The risk to homes in the event of a major disaster was identified by Z Energy, alongside BP and Mobil, as part of a submission on the Canterbury Regional Council's draft Lyttelton Port Recovery Plan.
The threat has cast doubt on plans to build a cruise ship terminal nearby and raised questions about whether the overall risk to residents has ever been assessed.
A report by an independent panel reviewing the port's recovery plan has recommended the city council urgently undertake a full risk assessment of the harbour's oil storage facility.
It said the submission from the oil industry, which outlines a potential 250-metre exclusion zone, has created uncertainty about whether a cruise ship terminal could be developed at Naval Point.
Terminal operations manager at Z Energy, Danusia Wypych said the company's own assessments did not look at the potential threat to nearby homes, in the event of a fire or explosion.
"We have operational risk assessments, but not one that looks at the interactive nature of the uses around the land."
Danusia Wypych said a quantitative risk assessment would be much broader and would also assess which products were stored in which areas in the port.
She said Z Energy had a range of concerns about the development of a cruise ship terminal, in the absence of a full risk assessment.
They included a large number of bus or truck movements in the area, accessibility, increasing the number of people near the tank farm and the ability to respond to a major event.
It remains unclear whether a full risk assessment of the facility has ever been conducted.
A spokesman for Z Energy said the oil industry called for a full risk profile of the storage facility in 2008, when a residential development at Naval Point was proposed, but said the assessment was never done.
The Lyttelton Port Company and the regional council said they were not aware of such a request.
A regional council spokeswoman said the onus to conduct a full risk assessment would probably fall on the city council.
The council did not respond to an enquiry yesterday about whether a full risk assessment had ever been conducted.
Chairwoman of the Lyttelton Information and Resource Centre Trust Wendy Everingham said many residents did not support the Naval Point site for the cruise ship terminal.
"It's located right out near the oil tanks, it's quite desolate out there and it's not connected to the township properly."

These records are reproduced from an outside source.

Relaxed structures: P63/mmc VP(10-10) on Fm-3m CaO(100)

5 cells of VP(10-10) on 8 of CaO(100), with [1-21-3] along [011]; the film is strained by −2.1% and −3.4% in the plane and +2.5% along its normal. The learned potential PET-MAD placed the film on the substrate, for up to three pairs of terminations. DFT then relaxed up to 6 Å on each side of the interface, with the rest of the substrate held and the rest of the film rigid, and the same atoms of each slab alone.

The interface (64 Ca, 64 O, 50 P and 50 V atoms), relaxed in r2SCAN+rVV10:
228
Lattice="6.7783 0 0 0 13.5567 0 0 0 46.08" pbc="T T F"
Ca 1.696 1.692 6.725
Ca 5.085 1.692 6.725
Ca 1.696 5.081 6.725
Ca 5.085 5.081 6.725
Ca 1.696 8.47 6.725
Ca 5.085 8.47 6.725
Ca 1.696 11.859 6.725
Ca 5.085 11.859 6.725
O -0.001 3.386 6.756
O 3.389 3.386 6.756
O -0.001 6.775 6.756
O 3.389 6.775 6.756
O -0.001 10.165 6.756
O 3.389 10.165 6.756
O -0.001 13.554 6.756
O 3.389 13.554 6.756
Ca 0.001 -0.001 9.091
Ca 3.39 -0.001 9.091
O 1.694 1.694 9.101
O 5.083 1.694 9.101
Ca 0.001 3.388 9.091
Ca 3.39 3.388 9.091
O 1.694 5.084 9.101
O 5.083 5.084 9.101
Ca 0.001 6.777 9.091
Ca 3.39 6.777 9.091
O 1.694 8.473 9.101
O 5.083 8.473 9.101
Ca 0.001 10.166 9.091
Ca 3.39 10.166 9.091
O 1.694 11.862 9.101
O 5.083 11.862 9.101
O 0 0 11.483
O 3.389 0 11.483
Ca 1.695 1.695 11.483
Ca 5.084 1.695 11.483
O 0 3.389 11.483
O 3.389 3.389 11.483
Ca 1.695 5.084 11.483
Ca 5.084 5.084 11.483
O 0 6.778 11.483
O 3.389 6.778 11.483
Ca 1.695 8.473 11.483
Ca 5.084 8.473 11.483
O 0 10.167 11.483
O 3.389 10.167 11.483
Ca 1.695 11.862 11.483
Ca 5.084 11.862 11.483
Ca 0 0 13.879
Ca 3.389 0 13.879
O 1.695 1.695 13.879
O 5.084 1.695 13.879
Ca 0 3.389 13.879
Ca 3.389 3.389 13.879
O 1.695 5.084 13.879
O 5.084 5.084 13.879
Ca 0 6.778 13.879
Ca 3.389 6.778 13.879
O 1.695 8.473 13.879
O 5.084 8.473 13.879
Ca 0 10.167 13.879
Ca 3.389 10.167 13.879
O 1.695 11.862 13.879
O 5.084 11.862 13.879
O 0 0 16.276
O 3.389 0 16.276
Ca 1.695 1.695 16.276
Ca 5.084 1.695 16.276
O 0 3.389 16.276
O 3.389 3.389 16.276
Ca 1.695 5.084 16.276
Ca 5.084 5.084 16.276
O 0 6.778 16.276
O 3.389 6.778 16.276
Ca 1.695 8.473 16.276
Ca 5.084 8.473 16.276
O 0 10.167 16.276
O 3.389 10.167 16.276
Ca 1.695 11.862 16.276
Ca 5.084 11.862 16.276
Ca 0 0 18.672
Ca 3.389 0 18.672
O 1.695 1.695 18.672
O 5.084 1.695 18.672
Ca 0 3.389 18.672
Ca 3.389 3.389 18.672
O 1.695 5.084 18.672
O 5.084 5.084 18.672
Ca 0 6.778 18.672
Ca 3.389 6.778 18.672
O 1.695 8.473 18.672
O 5.084 8.473 18.672
Ca 0 10.167 18.672
Ca 3.389 10.167 18.672
O 1.695 11.862 18.672
O 5.084 11.862 18.672
O 3.391 0.005 21.06
O 6.775 0.007 21.074
Ca 1.692 1.7 21.066
Ca 5.085 1.701 21.058
O 0 3.391 21.07
O 3.391 3.386 21.074
Ca 1.699 5.086 21.063
Ca 5.08 5.082 21.064
O 0 6.776 21.07
O 3.389 6.781 21.073
Ca 1.694 8.467 21.056
Ca 5.087 8.468 21.065
O 0.004 10.162 21.073
O 3.389 10.165 21.058
Ca 1.689 11.861 21.056
Ca 5.09 11.863 21.056
O 1.694 1.707 23.402
O 5.087 1.701 23.399
Ca 0.014 3.4 23.445
O 1.712 5.09 23.385
O 5.067 5.078 23.385
Ca 6.766 6.769 23.445
O 1.694 8.468 23.39
O 5.086 8.462 23.399
Ca 3.418 10.171 23.411
O 5.098 11.844 23.368
O 1.681 11.882 23.369
Ca 3.361 13.552 23.413
Ca 3.386 3.392 23.462
Ca 3.392 6.778 23.46
Ca 0.009 10.169 23.453
Ca 6.773 13.554 23.455
P 5.408 2.3 26.208
P 1.377 7.792 26.215
P 0.004 5.048 26.278
P 2.692 10.459 26.307
P 4.093 13.187 26.306
V 3.445 1.64 27.34
V 0.607 3.028 27.298
V 4.791 4.322 27.313
V 1.995 5.768 27.315
V 6.178 7.064 27.303
V 3.341 8.45 27.344
V 4.7 11.161 27.35
V 2.086 12.488 27.347
V 6.062 0.34 27.369
V 0.723 9.754 27.373
P 2.702 3.695 28.143
P 4.084 6.395 28.144
P 1.364 0.991 28.156
P 5.421 9.102 28.158
P 0.004 11.826 28.164
P 4.745 0.985 29.112
P 6.103 3.688 29.085
P 0.684 6.403 29.087
P 2.041 9.108 29.114
P 3.393 11.825 29.103
V 2.701 0.309 30.035
V 0.014 1.654 30.033
V 4.057 3.025 30.024
V 1.369 4.366 30.029
V 5.418 5.725 30.03
V 2.729 7.067 30.025
V 6.772 8.438 30.034
V 4.084 9.784 30.037
V 1.348 11.151 30.039
V 5.437 12.499 30.039
P 2.036 2.339 30.989
P 3.393 5.046 30.989
P 4.75 7.753 30.99
P 6.105 10.468 30.994
P 0.682 13.182 30.994
P 5.426 2.335 31.865
P 0.004 5.046 31.865
P 1.359 7.757 31.865
P 2.715 10.469 31.865
P 4.071 13.18 31.865
V 6.105 0.302 32.82
V 3.393 1.657 32.821
V 0.682 3.013 32.82
V 4.748 4.368 32.821
V 2.038 5.724 32.82
V 6.104 7.08 32.821
V 3.393 8.436 32.82
V 0.681 9.791 32.821
V 4.749 11.147 32.82
V 2.037 12.502 32.821
P 1.359 0.98 33.776
P 2.715 3.691 33.776
P 4.071 6.402 33.776
P 5.426 9.114 33.776
P 0.004 11.825 33.776
P 4.749 0.979 34.63
P 6.105 3.69 34.63
P 0.682 6.402 34.63
P 2.038 9.113 34.63
P 3.393 11.824 34.63
V 2.731 0.292 35.582
V 6.766 1.664 35.581
V 4.086 3.004 35.582
V 1.343 4.375 35.581
V 5.442 5.715 35.582
V 2.699 7.087 35.581
V 0.019 8.426 35.582
V 4.055 9.798 35.581
V 1.375 11.138 35.582
V 5.41 12.509 35.581
P 2.039 2.334 36.473
P 3.395 5.046 36.473
P 4.75 7.757 36.473
P 6.106 10.469 36.473
P 0.683 13.18 36.473
P 5.428 2.333 37.48
P 0.005 5.045 37.48
P 1.361 7.756 37.48
P 2.716 10.467 37.48
P 4.072 13.179 37.48
V 6.183 0.259 38.246
V 3.316 1.694 38.247
V 0.76 2.97 38.246
V 4.671 4.405 38.247
V 2.116 5.681 38.246
V 6.027 7.117 38.247
V 3.472 8.393 38.246
V 0.604 9.828 38.247
V 4.827 11.104 38.246
V 1.96 12.54 38.247
P 1.362 0.98 39.381
P 2.717 3.691 39.381
P 4.073 6.402 39.381
P 5.429 9.113 39.381
P 0.006 11.825 39.381

The strained slab of P63/mmc VP(10-10) alone (50 P and 50 V atoms), relaxed in r2SCAN+rVV10:
100
Lattice="6.7783 0 0 0 13.5567 0 0 0 26.88" pbc="T T F"
P 5.426 2.337 6.875
P 0.003 5.048 6.875
P 1.359 7.76 6.875
P 2.715 10.471 6.875
P 4.07 13.182 6.875
V 6.05 0.33 7.957
V 3.446 1.633 7.957
V 0.628 3.041 7.957
V 4.801 4.344 7.957
V 1.983 5.752 7.957
V 6.157 7.055 7.957
V 3.339 8.464 7.957
V 0.734 9.767 7.957
V 4.695 11.175 7.957
V 2.09 12.478 7.957
P 1.359 0.981 8.775
P 2.715 3.693 8.775
P 4.07 6.404 8.775
P 5.426 9.115 8.775
P 0.003 11.827 8.775
P 4.748 0.981 9.721
P 6.104 3.693 9.721
P 0.681 6.404 9.721
P 2.037 9.115 9.721
P 3.392 11.827 9.721
V 2.703 0.309 10.653
V 0.015 1.654 10.653
V 4.059 3.021 10.653
V 1.371 4.365 10.653
V 5.414 5.732 10.653
V 2.726 7.076 10.653
V 6.77 8.443 10.653
V 4.082 9.788 10.653
V 1.347 11.155 10.653
V 5.438 12.499 10.653
P 2.037 2.337 11.611
P 3.393 5.048 11.611
P 4.748 7.76 11.611
P 6.104 10.471 11.611
P 0.681 13.182 11.611
P 5.426 2.337 12.485
P 0.003 5.048 12.485
P 1.359 7.76 12.485
P 2.714 10.471 12.485
P 4.07 13.182 12.485
V 6.104 0.304 13.44
V 3.392 1.659 13.441
V 0.681 3.016 13.44
V 4.748 4.371 13.441
V 2.037 5.727 13.44
V 6.104 7.082 13.441
V 3.393 8.438 13.44
V 0.681 9.793 13.441
V 4.748 11.15 13.44
V 2.037 12.505 13.441
P 1.359 0.982 14.396
P 2.715 3.693 14.396
P 4.07 6.405 14.396
P 5.426 9.116 14.396
P 0.003 11.827 14.396
P 4.749 0.981 15.25
P 6.104 3.693 15.25
P 0.682 6.404 15.25
P 2.037 9.115 15.25
P 3.393 11.827 15.25
V 2.73 0.295 16.202
V 6.766 1.667 16.2
V 4.086 3.006 16.202
V 1.343 4.378 16.2
V 5.441 5.718 16.202
V 2.699 7.089 16.2
V 0.019 8.429 16.202
V 4.054 9.801 16.2
V 1.374 11.14 16.202
V 5.41 12.512 16.2
P 2.038 2.337 17.093
P 3.394 5.048 17.093
P 4.75 7.76 17.093
P 6.106 10.471 17.093
P 0.683 13.182 17.093
P 5.427 2.336 18.1
P 0.004 5.047 18.1
P 1.36 7.758 18.1
P 2.716 10.47 18.1
P 4.072 13.181 18.1
V 6.183 0.261 18.866
V 3.315 1.696 18.867
V 0.76 2.972 18.866
V 4.671 4.408 18.867
V 2.115 5.684 18.866
V 6.026 7.119 18.867
V 3.471 8.395 18.866
V 0.604 9.831 18.867
V 4.827 11.106 18.866
V 1.959 12.542 18.867
P 1.361 0.982 20.001
P 2.717 3.693 20.001
P 4.072 6.405 20.001
P 5.428 9.116 20.001
P 0.005 11.827 20.001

She said the trust's preferred location was at Gladstone Quay, in the inner harbour.
She said there had always been concerns about the proximity of homes to the tank farm, especially after a landslip damaged one of the tanks, which resulted in about 1500 litres of fuel leaked into the harbour in March last year.
Kirsten Disse, who owns a house nearby, said the onus was on the oil companies to ensure their tanks were safe.
"I'd like to see them built to a safe standard. If it was found to be really dangerous that would be bad for us and the value of our house."
The council will begin work on the risk assessment tomorrow.